Adiabatic quantum-flux-parametron (AQFP) logic is known as an energy efficient superconductor logic family. It is featured with higher speed and lower power consumption than conventional CMOS logic even after considering the cooling overhead. However, it has a problem of low integration because of its limited wiring length (~1000µm). In order to solve this problem, it is necessary to increase the level of integration by optimizing the placement and wiring steps assuming that the target fabrication process has a sufficient amount of routing layers. Currently, there is already a placement optimization tool for AQFP and its wiring method is based on the Left Edge Algorithm (LEA) because it was developed for a simple fabrication process with a single dedicated routing layer. It is possible to design AQFP logic using more advanced fabrication processes with additional wiring layers.
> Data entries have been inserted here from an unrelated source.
Crystal record: Nb5TiC6 (C2/m)

The starting structure is a calculated one from the Alexandria database (agm006137035).

How was it computed?
We optimised the atoms and lattice with plane-wave r2SCAN in our DFT code, keeping the symmetry. We then ran the hybrid HSE06 (our DFT code) on the result. For comparison we relaxed it with PBEsol (our DFT code).

Computing times, on virtual CPUs of a shared AMD EPYC server
Method | k-points | One run
r2SCAN (our DFT code) | 7×7×6 | 70 s on 1 CPU
r2SCAN (VASP) | 7×7×6 | not given
PBEsol (our DFT code) | 7×7×6 | 48 s on 1 CPU
r2SCAN (our DFT code, second run) | 7×7×6 | 48 s on 1 CPU
HSE06 (our DFT code) | 7×7×6 | 2 min on 6 CPUs
One run is the wall time to compute the 12-atom cell from scratch, at fixed geometry with those k-points, plus any analysis of its bands, orbitals and charges, which differs between methods.

The formation energy's elemental references include diamond-cubic C. HSE06 tends to make a metal's bands too wide and its moments too large, so a GGA is often nearer to measurement. The density of states is a broadened average over interpolated bands, and can be 20% or more from the value at the Fermi level itself.

What does the calculation predict?
Property | Method and value
Formation energy (eV/atom) | r2SCAN gives −0.772, PBEsol gives −0.702
Volume per atom (Å³) | r2SCAN gives 11.08, PBEsol gives 10.84
Bulk modulus (GPa) | PBEsol gives 312
Density of states within 0.4 eV of E_F (states/eV per atom) | r2SCAN gives 0.34, HSE06 gives 0.28, PBEsol gives 0.35
Shear modulus (GPa) | PBEsol gives 214
Debye temperature from elasticity (K) | PBEsol gives 797

It has no band gap in r2SCAN, and the states at the Fermi level are mainly Nb d. It has none in HSE06 either. The machine-learned potential PET-OMat-S disagrees on the shear modulus, giving 160 GPa.

What is known of its stability?
At 0 K, PBEsol finds no imaginary vibration at the zone centre.

Where are the atoms?
data_Nb5TiC6
_symmetry_space_group_name_H-M 'C2/m'
_symmetry_Int_Tables_number 12
_cell_length_a 5.463
_cell_length_b 9.456
_cell_length_c 5.458
_cell_angle_alpha 90
_cell_angle_beta 109.48
_cell_angle_gamma 90
loop_
_atom_site_label
_atom_site_fract_x
_atom_site_fract_y
_atom_site_fract_z
C1 0.7532 0 0.2466
C2 0.2472 0.1646 0.2481
Ti1 0 0 0
Nb1 0 0.5 0.5
Nb2 0 0.3332 0
Nb3 0 0.1651 0.5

In this case, LEA is not a proper routing algorithm for AQFP. The interconnect for AQFP is wired by sandwiching the strip-lines between the ground layers. Because of this structure, horizontal lines can be wired in parallel on the same track in two-layer channel routing. This kind of routing method is not available in CMOS channel routing. Thus, we are developing a mutilayer channel routing algorithm optimized for AQFP. In this research, we have developed a generic two-layer channel routing algorithm and have shown a reduction in the number of routing tracks when compared to LEA-based routing. Furthermore, we plan to research and evaluate whether or not it can be used in the future for more advanced fabrication processes that can support multilayer channel routing with three or more layers.

Fig. 1, Comparison of two wiring results. The number of tracks was halved by the proposed method. (a) Wiring results by LEA. The number of tracks is 6. (b) Wiring results for the proposed method. The number of tracks is 3.

Keywords: AQFP, Channel routing algorithm